When did you join Legatus? Has it benefited your spiritual life?

I’ve been a member for about two years. To have an opportunity to pray the rosary, go to Mass, to hear from a fantastic speaker is itself a gift, but the caliber of speakers and the relationships we’ve established with the members of our chapter have really been a wonderful aid in living out our faith in the midst of the chaos of this world.

His Excellency Bishop Edward Scharfenberger – Diocese of Albany

Bishop Edward Scharfenberger of Albany, New York is dealing with the fallout of the state legislature’s approval earlier this year of the Reproductive Health Act, a law that increases access to abortion, including those of late-term pregnancy

Bishop Scharfenberger, the chaplain of the soon-tobe-chartered Albany Chapter of Legatus, said he is considering all options available to him in Church law to sanction Catholic politicians who supported the law, including Gov. Andrew Cuomo.

Speaking to Legatus magazine in mid-February, Bishop Scharfengerger also discussed his hopes concerning the Vatican summit on the international clergy sex abuse crisis, which was held Feb. 21- 24 in Rome.

How big a setback to the protection of life is the Reproductive Health Act?

The point I’ve been trying to make publicly is that this is far more than a Catholic issue. People see the protection of life in its most vulnerable form as something so essential to the foundation of any civilized society. We warned of the consequences of this act, and people are already beginning to see them. I think it’s a marvel to see the law being exposed so quickly for what it really is.

Are you considering sanctioning Catholic politicians who supported that law, including Gov. Cuomo?

I don’t discuss publicly the way I am dealing with the politicians on a personal basis. The reason I don’t is because my concern is to actually change their hearts and to move them so they see the gravity of what they are involved in.

As far as any sanctions, I have left all doors open. I have not said I would exclude any sanction whatsoever, but before imposing any sanction I need to identify what the crime is, for which a sanction would be given. I know it’s my responsibility to make that investigation. You can be sure I’m doing what I need to do, and what I feel both the law and my conscience direct me to do. I’ll follow where the facts play out, and then I’ll decide accordingly as time goes on.

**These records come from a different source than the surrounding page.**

formula; symmetry; case; observed; theory; remark; result
WCrN2; P-6m2, hexagonal; -; -; DFT-PBEsol; -; "density of states within about 0.2 eV of the Fermi energy 0.774 states/eV per atom; ⟨v_F⟩ 3.378 10⁵ m/s; spin polarization near E_F 16.91 %; maximum spin magnetic moment on a single atom 0.425 μ_B"
InB5As6; Amm2, orthorhombic; -; -; revPBE; -; density of states within about 0.4 eV of the Fermi energy 0.092 states/eV per atom
Al2B3N4P; Imm2, orthorhombic; -; -; PW91; -; effective mass of electrons 0.52 m0
CsCl-type ZrCu; -; -; -; MACE-MPA-0 (machine-learned potential); -; average volume per atom 17.5 Å3/atom
rock-salt niobium monocarbide; -; at 4.5 GPa; NbC (Fm-3m) at ambient pressure: zone-centre TO phonon 17 THz (zone-centre optical mode, TO and LO not distinguished); DFT-PBEsol; without LO-TO splitting; highest phonon wavenumber at q = 0 (without LO–TO splitting) 559 1/cm
In2Cu; Amm2, orthorhombic; at 1.5 GPa; -; SCAN; doubtful; density of states within about 0.2 eV of the Fermi energy 0.338 states/eV per atom
TaNb2C3; P-6m2; -; -; DFT-PBEsol; -; average volume per atom 12.9 Å3/atom
Ge2STe; Pm, monoclinic; +4.5% shear strain between [001] and [010]; -; DFT-PBEsol; -; computed band gap E_g 0.00 eV
PtPdGeSi; Pmn2_1, orthorhombic; -; -; DFT-PBE; -; "D_calc 10.44 g/cm3; average nearest-neighbor distance 2.472 angstrom; length of lattice vector a 3.608 angstrom; lattice parameter b 5.784 angstrom; length of lattice vector c 6.134 angstrom; ⟨d_NN⟩ (Pt site, 9-fold coordination) 2.689 angstrom"
NbTaHfN3; Imm2, orthorhombic; at 16 GPa; -; optB88-vdW; -; density of states within about 0.2 eV of the Fermi energy 0.328 states/eV per atom
GeSi3O8; C2, monoclinic; +2.4% biaxial strain in the (001) plane; -; DFT (r2SCAN); -; average volume per atom 15.2 Å3/atom
NiPdSi; F-43m, cubic; -; -; DFT-PBE; -; heat of formation -0.15 eV/atom
Ge2SiC; Pmm2, orthorhombic; at 6 GPa; -; GFN1-xTB (tight binding); -; average volume per atom 16.8 Å3/atom
PbSiBr6; C2, monoclinic; -; -; PBE+D3(BJ); -; average Br-site bond length (first coordination sphere) 2.431 angstrom
HgZnCd4Te6; Pm, monoclinic; -; -; DFT-PBEsol; -; directional harmonic mean hole mass ⟨1/m_h*⟩⁻¹ 0.098 m0
Zr3Hf3N4O6; Cm, monoclinic; -; -; DFT-PBEsol; -; heat of formation -2.82 eV/atom
Ca2NF; P-3m1; -; -; HSE06@PBE; -; computed E_g^dir 2.710 eV
Nb2MoN3; C2/m, monoclinic; -; -; DFT (r2SCAN); -; density of states within about 0.4 eV of the Fermi energy 0.377 states/eV per atom
SnGe2SiO8; Cmm2; +1% biaxial strain in the (001) plane; -; DFT-PBE; -; "directional harmonic mean hole mass ⟨1/m_h*⟩⁻¹ 1.444 m0; energy relative to the unstrained structure 1.682 meV per atom; average of the two in-plane principal stresses (tension taken as positive) 3.059 GPa"
Cu4GaVO8; I-4m2; -; -; DFT (r2SCAN); -; maximum spin magnetic moment on a single atom 0.645 μ_B
WNbSe3Te; P3m1, trigonal; -; -; PBE+D3(BJ); -; heat of formation -0.57 eV/atom
Sn2CN4; Aea2, orthorhombic; -; -; DFT-PBE; doubtful: it includes the strain energy of another functional's geometry; heat of formation 0.45 eV/atom
NbMoO5; I4mm; -; -; DFT-PBEsol; -; density of states within about 0.2 eV of the Fermi energy 0.276 states/eV per atom
Ni3Co2Si10; R-3m, rhombohedral; +0.5% uniaxial strain along [0001]; -; PET-OMat-S (machine-learned potential); -; average volume per atom 13.0 Å3/atom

What are your hopes for the abuse summit in Rome?

Naturally, I would hope that out of the summit, some of the very positive suggestions that have been advanced from our part of the world and others to establish the proper codes of accountability are considered. There has to be accountability. The hope of the bishops conference certainly would be all of the bishops consenting and the Holy See approving, that those codes would be developed in all dioceses. I’m doing that anyway. I haven’t waited for the conference or the meeting at the Vatican to determine that.

If nothing else, I hope what comes out of the meeting is a clear awareness and statement or some form of public accountability by the Holy See that this is an international problem. To put it another way, the protection of young people and vulnerable adults is something that must be part of our law. There need to be clear procedures as to how we do this and clear expectations as to what codes of behavior need to be followed.

What do the bishops need to do to rebuild the trust of the faithful?

The only trust we have is in preaching and living the Gospel, the truth of the presence of Christ, which includes the sinfulness of humanity, our own weaknesses, our own failures and our need to turn to the only one who can save us from them, which is Jesus Christ.

We recognize that people in power, including bishops, are not always the most morally outstanding people. Bishops must be held to higher standards, certainly in terms of virtue, but their ability and their obligation to fulfill their office does not change by the status of their own holiness. You could go to a priest who is the town drunk and he can still absolve you of your sin.